National universities’ participation in the U.S. News & World Report rankings was down 6 percent this year, with about 53 percent of the total number of universities providing their information for the report’s purpose according to a recent article by Inside Higher Education.
University officials said the ranking can have significant impact on admissions and faculty recruitment, as many see it as a national authority on the institute’s value and prestige.
This year’s ranking is more representative of MSU’s national standing than last year’s ranking of No. 79 since the university was ranked at No. 71 three out of the past four years, said Robert Morse, U.S. News and World Report’s director of data research, who also is an MSU alumnus.
“It shows that last year was somewhat of an aberration,” he said.
MSU’s eight-spot jump in the report’s rankings this year is “pretty significant,” senior associate provost June Youatt said.
“What it really says is we continue to move forward and advance some initiatives,” she said.
Youatt said the university remains conscious of its national reputation on a year-to-year basis.
“The way that you advance (in these rankings) is to continue to do really good work year after year after year,” she said.
“A number of these things … are just the consequence of really hard work.”
The ratings also can illustrate a university’s mission and values. MSU was the nation’s seventh-highest ranked university on the report’s “A schools for B student,” list, which Morse said shows the university’s desire to be academically diverse in its admissions process, allowing students with “nonstratospheric” applications to attend.
“They’re not just trying to admit the most elite students,” Morse said.
“They’re trying to have a bigger tent, and (they are) letting more people have a chance.”
Some programs received significant attention from U.S. News and World Report, including MSU’s Eli Broad College of Business.
The college broke the report’s top-25 this year, after the magazine ranked the college at 28th last year.
The ranking comes on the heels of a summer announcement by Forbes, who ranked MSU’s MBA program 19th in the country.
Faculty and staff within the college still have a great deal of work to do to remain relevant nationwide, said Stefanie Lenway, the college’s dean.
“It has to be acknowledged that we’re working with a lot less resources than our competitor schools,” she said.
“It’s a lot of partnering with companies.

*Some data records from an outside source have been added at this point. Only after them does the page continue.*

A slab (H9Mo64NO8Si3), relaxed in r2SCAN+rVV10 with the first 32 atoms held:
85
Lattice="10.8912 0 0 -3.6304 10.2683 0 0 0 29" pbc="T T F"
Mo 0.908 1.284 5
Mo 3.63 1.284 5
Mo 6.353 1.284 5
Mo 9.076 1.284 5
Mo 0 3.851 5
Mo 2.723 3.851 5
Mo 5.446 3.851 5
Mo 8.168 3.851 5
Mo -0.908 6.418 5
Mo 1.815 6.418 5
Mo 4.538 6.418 5
Mo 7.261 6.418 5
Mo -1.815 8.985 5
Mo 0.908 8.985 5
Mo 3.63 8.985 5
Mo 6.353 8.985 5
Mo 0 0 7.223
Mo 2.723 0 7.223
Mo 5.446 0 7.223
Mo 8.168 0 7.223
Mo -0.908 2.567 7.223
Mo 1.815 2.567 7.223
Mo 4.538 2.567 7.223
Mo 7.261 2.567 7.223
Mo -1.815 5.134 7.223
Mo 0.908 5.134 7.223
Mo 3.63 5.134 7.223
Mo 6.353 5.134 7.223
Mo -2.723 7.701 7.223
Mo 0 7.701 7.223
Mo 2.723 7.701 7.223
Mo 5.446 7.701 7.223
Mo 3.616 1.299 9.438
Mo 9.056 1.297 9.428
Mo 2.719 3.861 9.444
Mo 8.15 3.864 9.425
Mo 1.803 6.429 9.432
Mo 7.243 6.44 9.421
Mo 0.886 8.999 9.424
Mo 6.335 9.009 9.425
Mo 0.903 1.29 9.481
Mo 6.339 1.299 9.49
Mo -0.006 3.857 9.48
Mo 5.433 3.869 9.497
Mo -0.914 6.425 9.479
Mo 4.54 6.432 9.479
Mo -1.82 8.993 9.482
Mo 3.622 8.996 9.482
Mo 5.332 0.075 11.635
Mo 10.773 0.075 11.632
Mo 9.855 2.641 11.63
Mo 8.954 5.217 11.623
Mo 2.611 7.791 11.61
Mo 8.06 7.778 11.625
Mo 1.799 2.522 11.672
Mo 7.273 2.53 11.684
Mo 4.397 2.592 11.713
Mo 0.897 5.1 11.672
Mo 6.368 5.1 11.683
Mo 3.503 5.2 11.681
Mo 0.017 7.667 11.697
Mo 5.458 7.665 11.686
Mo -0.9 10.225 11.69
Mo 4.551 10.232 11.699
O 1.308 0.9 12.814
O 6.754 0.901 12.822
O 0.396 3.466 12.809
O 5.911 3.489 12.831
O -0.511 6.038 12.812
O 5.003 6.068 12.845
O -1.424 8.601 12.814
O 4.023 8.6 12.813
H 2.589 5.15 13.435
H 3.759 2.333 13.645
H 6.972 5.167 14.554
Si 3.059 5.297 14.909
Si 4.355 2.648 15.028
H 3.254 6.738 15.147
H 5.669 2.002 15.186
N 4.452 4.361 15.268
H 1.865 4.737 15.587
Si 5.982 5.122 15.66
H 3.323 2.064 15.919
H 5.683 6.501 16.105
H 6.581 4.344 16.773

A slab (H9Mo64NO8Si3), relaxed in r2SCAN+rVV10 with the first 32 atoms held:
85
Lattice="10.8912 0 0 -3.6304 10.2683 0 0 0 29" pbc="T T F"
Mo 0.908 1.284 5
Mo 3.63 1.284 5
Mo 6.353 1.284 5
Mo 9.076 1.284 5
Mo 0 3.851 5
Mo 2.723 3.851 5
Mo 5.446 3.851 5
Mo 8.168 3.851 5
Mo -0.908 6.418 5
Mo 1.815 6.418 5
Mo 4.538 6.418 5
Mo 7.261 6.418 5
Mo -1.815 8.985 5
Mo 0.908 8.985 5
Mo 3.63 8.985 5
Mo 6.353 8.985 5
Mo 0 0 7.223
Mo 2.723 0 7.223
Mo 5.446 0 7.223
Mo 8.168 0 7.223
Mo -0.908 2.567 7.223
Mo 1.815 2.567 7.223
Mo 4.538 2.567 7.223
Mo 7.261 2.567 7.223
Mo -1.815 5.134 7.223
Mo 0.908 5.134 7.223
Mo 3.63 5.134 7.223
Mo 6.353 5.134 7.223
Mo -2.723 7.701 7.223
Mo 0 7.701 7.223
Mo 2.723 7.701 7.223
Mo 5.446 7.701 7.223
Mo 3.611 1.295 9.428
Mo 9.056 1.299 9.43
Mo 2.71 3.867 9.437
Mo 8.148 3.863 9.429
Mo 1.806 6.426 9.438
Mo 7.243 6.433 9.427
Mo 0.887 9 9.427
Mo 6.336 9.011 9.421
Mo 0.904 1.292 9.482
Mo 6.344 1.292 9.486
Mo -0.008 3.858 9.485
Mo 5.432 3.867 9.493
Mo -0.912 6.424 9.483
Mo 4.541 6.429 9.48
Mo -1.822 8.992 9.483
Mo 3.623 8.996 9.481
Mo 5.332 0.075 11.635
Mo 10.777 0.077 11.632
Mo 4.414 2.627 11.634
Mo 9.864 2.644 11.634
Mo 8.953 5.215 11.629
Mo 2.613 7.787 11.614
Mo 8.061 7.788 11.62
Mo 1.818 2.524 11.686
Mo 7.273 2.532 11.692
Mo 0.899 5.098 11.681
Mo 6.373 5.109 11.697
Mo 3.492 5.178 11.709
Mo 0.017 7.668 11.699
Mo 5.46 7.672 11.678
Mo -0.892 10.232 11.696
Mo 4.553 10.238 11.7
O 1.301 0.904 12.813
O 6.742 0.908 12.818
O 0.4 3.474 12.814
O 5.845 3.467 12.808
O -0.513 6.04 12.814
O 4.998 6.087 12.839
O -1.42 8.609 12.814
O 4.029 8.61 12.808
H 2.801 4.868 13.515
H 7.157 5.31 14.297
H 4.037 2.223 14.613
Si 3.264 5.295 14.939
H 3.215 6.768 14.994
N 4.771 4.643 15.404
Si 6.238 5.581 15.448
H 6.301 2.502 15.498
H 5.9 7.022 15.468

It’s getting alumni excited about what we’re doing.”
One department within the college that made a recognizable leap was MSU’s supply chain management program.
After sitting in the second spot behind the Massachusetts Institute of Technology’s top-ranked program last year, U.S. News and World Report officials ranked MSU’s program No. 1 this fall.

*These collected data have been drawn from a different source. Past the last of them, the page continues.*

C 7.365 7.087 2.013
C 9.82 7.087 2.012
C 12.274 7.086 1.997
C 14.73 7.086 1.986
C 4.91 8.504 2.008
C 7.365 8.504 2.013
C 9.819 8.504 2.013
C 12.274 8.504 2.008
C 14.729 8.504 2.003
C 6.137 9.213 2.012
C 8.592 9.213 2.013
C 11.047 9.213 2.012
C 13.502 9.213 2.01
C 15.957 9.212 2.009
Mg 4.08 3.792 5.748
Mg 14.212 5.97 5.738
Mg 13.397 3.027 5.751
Mg 14.654 4.274 8.249

A slab (C50Mg4, net moment 0.9 μB), relaxed in PBEsol:
54
Lattice="12.294 0 0 6.147 10.6469 0 0 0 18.5294" pbc="T T F"
C 0.001 0.001 2.026
C 2.457 0.001 2.019
C 4.915 0.004 1.981
C 7.377 0.003 1.97
C 9.837 0.005 1.998
C 1.228 0.711 2.026
C 3.687 0.712 2.005
C 6.146 0.714 1.98
C 8.609 0.714 1.985
C 11.066 0.712 2.016
C 1.229 2.13 2.021
C 3.688 2.13 2.013
C 6.146 2.133 1.999
C 8.607 2.132 2.001
C 11.065 2.13 2.016
C 2.458 2.839 2.017
C 4.917 2.84 2.011
C 7.376 2.841 2.006
C 9.836 2.84 2.012
C 12.295 2.839 2.018
C 2.459 4.257 2.009
C 4.918 4.259 2.016
C 7.376 4.259 2.018
C 9.834 4.259 2.013
C 12.294 4.257 2.006
C 3.689 4.967 2.008
C 6.147 4.968 2.02
C 8.606 4.968 2.018
C 11.064 4.966 2.002
C 13.524 4.964 1.998
C 3.69 6.385 1.997
C 6.149 6.387 2.025
C 8.604 6.386 2.021
C 11.062 6.384 1.987
C 13.524 6.385 1.976
C 4.92 7.096 2.014
C 7.376 7.098 2.028
C 9.834 7.094 2.006
C 12.293 7.096 1.966
C 14.755 7.095 1.97
C 4.921 8.516 2.017
C 7.375 8.517 2.029
C 9.833 8.517 2.009
C 12.294 8.517 1.952
C 14.753 8.516 1.963
C 6.149 9.228 2.027
C 8.603 9.229 2.022
C 11.064 9.229 1.976
C 13.524 9.227 1.95
C 15.984 9.228 1.998
Mg 13.171 7.205 4.881
Mg 10.511 8.795 4.859
Mg 15.779 8.875 4.868
Mg 13.121 10.466 4.888

A slab (C50Mg4, net moment 0.7 μB), relaxed in rev-vdW-DF2:
54
Lattice="12.3195 0 0 6.1598 10.669 0 0 0 18.5679" pbc="T T F"
C 0.001 0.001 2.021
C 2.463 0 2.018
C 4.926 0.002 1.991
C 7.392 0.002 1.981
C 9.857 0.004 1.998
C 1.232 0.712 2.026
C 3.695 0.713 2.011
C 6.159 0.714 1.99
C 8.625 0.714 1.992
C 11.089 0.713 2.014
C 1.232 2.134 2.026
C 3.696 2.135 2.02
C 6.16 2.136 2.006
C 8.624 2.135 2.005
C 11.087 2.135 2.018
C 2.464 2.844 2.025
C 4.928 2.847 2.018
C 7.392 2.846 2.011
C 9.856 2.846 2.014
C 12.32 2.844 2.023
C 2.464 4.266 2.018
C 4.927 4.269 2.022
C 7.391 4.268 2.021
C 9.856 4.268 2.015
C 12.319 4.266 2.013
C 3.695 4.979 2.017
C 6.16 4.978 2.023
C 8.624 4.978 2.018
C 11.088 4.978 2.007
C 13.552 4.976 2.007
C 3.697 6.4 2.006
C 6.16 6.4 2.021
C 8.622 6.399 2.015
C 11.086 6.399 1.994
C 13.552 6.399 1.989
C 4.929 7.112 2.012
C 7.391 7.112 2.02
C 9.854 7.109 2.002
C 12.319 7.111 1.98
C 14.785 7.111 1.986
C 4.931 8.535 2.01
C 7.391 8.534 2.017
C 9.853 8.534 2.004
C 12.318 8.535 1.972
C 14.784 8.534 1.979
C 6.162 9.248 2.016
C 8.621 9.247 2.012
C 11.086 9.248 1.985
C 13.551 9.246 1.972
C 16.017 9.248 1.999
Mg 13.205 7.206 5.096
Mg 10.425 8.783 5.093
Mg 15.915 8.907 5.102
Mg 13.134 10.481 5.095

A slab (C50Mg4), relaxed in PBEsol:
54
Lattice="12.294 0 0 6.147 10.6469 0 0 0 18.5294" pbc="T T F"
C 0 0 2.011
C 2.459 0 2.007
C 4.917 0 2.012
C 7.376 0 2.017
C 9.835 0 2.017
C 1.229 0.71 2.001
C 3.688 0.71 2.002
C 6.147 0.71 2.013
C 8.605 0.71 2.018
C 11.064 0.71 2.013
C 1.23 2.129 1.984
C 3.688 2.13 1.986
C 6.147 2.129 2.008
C 8.606 2.13 2.017
C 11.065 2.129 2.006
C 2.459 2.839 1.972
C 4.917 2.839 1.992
C 7.376 2.839 2.014
C 9.835 2.839 2.012
C 12.294 2.839 1.989
C 2.459 4.259 1.964
C 4.918 4.259 1.986
C 7.377 4.259 2.012
C 9.835 4.259 2.011
C 12.294 4.259 1.983
C 3.688 4.968 1.972
C 6.147 4.969 2.002
C 8.606 4.969 2.015
C 11.065 4.968 2
C 13.524 4.968 1.97
C 3.689 6.388 1.985
C 6.147 6.389 2.007
C 8.606 6.389 2.016
C 11.065 6.388 2.006
C 13.524 6.388 1.984
C 4.918 7.098 2.002
C 7.376 7.098 2.016
C 9.835 7.098 2.015
C 12.294 7.098 2
C 14.753 7.098 1.99
C 4.918 8.518 2.012
C 7.376 8.518 2.017
C 9.835 8.518 2.016
C 12.294 8.517 2.011
C 14.753 8.517 2.006
C 6.147 9.227 2.015
C 8.606 9.228 2.016
C 11.064 9.227 2.015
C 13.523 9.227 2.013
C 15.982 9.227 2.013
Mg 14.235 5.98 5.747
Mg 13.418 3.032 5.761
Mg 4.086 3.798 5.757
Mg 14.678 4.281 8.262

A slab (C50Mg4), relaxed in rev-vdW-DF2:
54
Lattice="12.3195 0 0 6.1598 10.669 0 0 0 18.5679" pbc="T T F"
C -0.001 0.001 2.015
C 2.464 0.001 2.011
C 4.927 0 2.017
C 7.391 0 2.022
C 9.854 -0.001 2.021
C 1.232 0.711 2.004
C 3.696 0.712 2.006
C 6.159 0.712 2.018
C 8.623 0.711 2.023
C 11.086 0.711 2.016
C 1.232 2.134 1.988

The ranking is the result of several key advancements made in the past year by school officials, said Dave Closs, chairperson in the Department of Supply Chain Management.
“We’ve been more proactive at working with recruiters and companies,” Closs said. “These companies see us doing interesting things.”
Supply chain management junior Eric Sundley said the ranking will “almost certainly” draw new students to the program.
“Coming in (as a business student) … when you see something that’s ranked that high, that kind of motivates you,” he said.
Youatt said, although competition is important, the administration focuses on results and class effectiveness variables — such as student-faculty ratio and graduation rate — rather than placing emphasis on its place in the Big Ten.
“Of course we aspire to climb above our colleagues, that’s part of what makes us (part of) the Big Ten,” Youatt said.
“(But) there’s structural differences among universities. … There are a whole set of variables that don’t make us equal.”
The university also emphasizes its placement in the Academic Ranking of World Universities. According to MSU’s website, the university has landed in that group’s top-100 ranking for eight consecutive years.
But not all rankings are perfect, including the U.S. News and World Reports’ list, said Stephen Sigler, the Ernest DeWitt Burton Distinguished Service Professor in the Department of Statistics at the University of Chicago.
“There is nothing that will capture in one number what every potential student will want captured,” Sigler said, “All rankings are problematic in some respects.”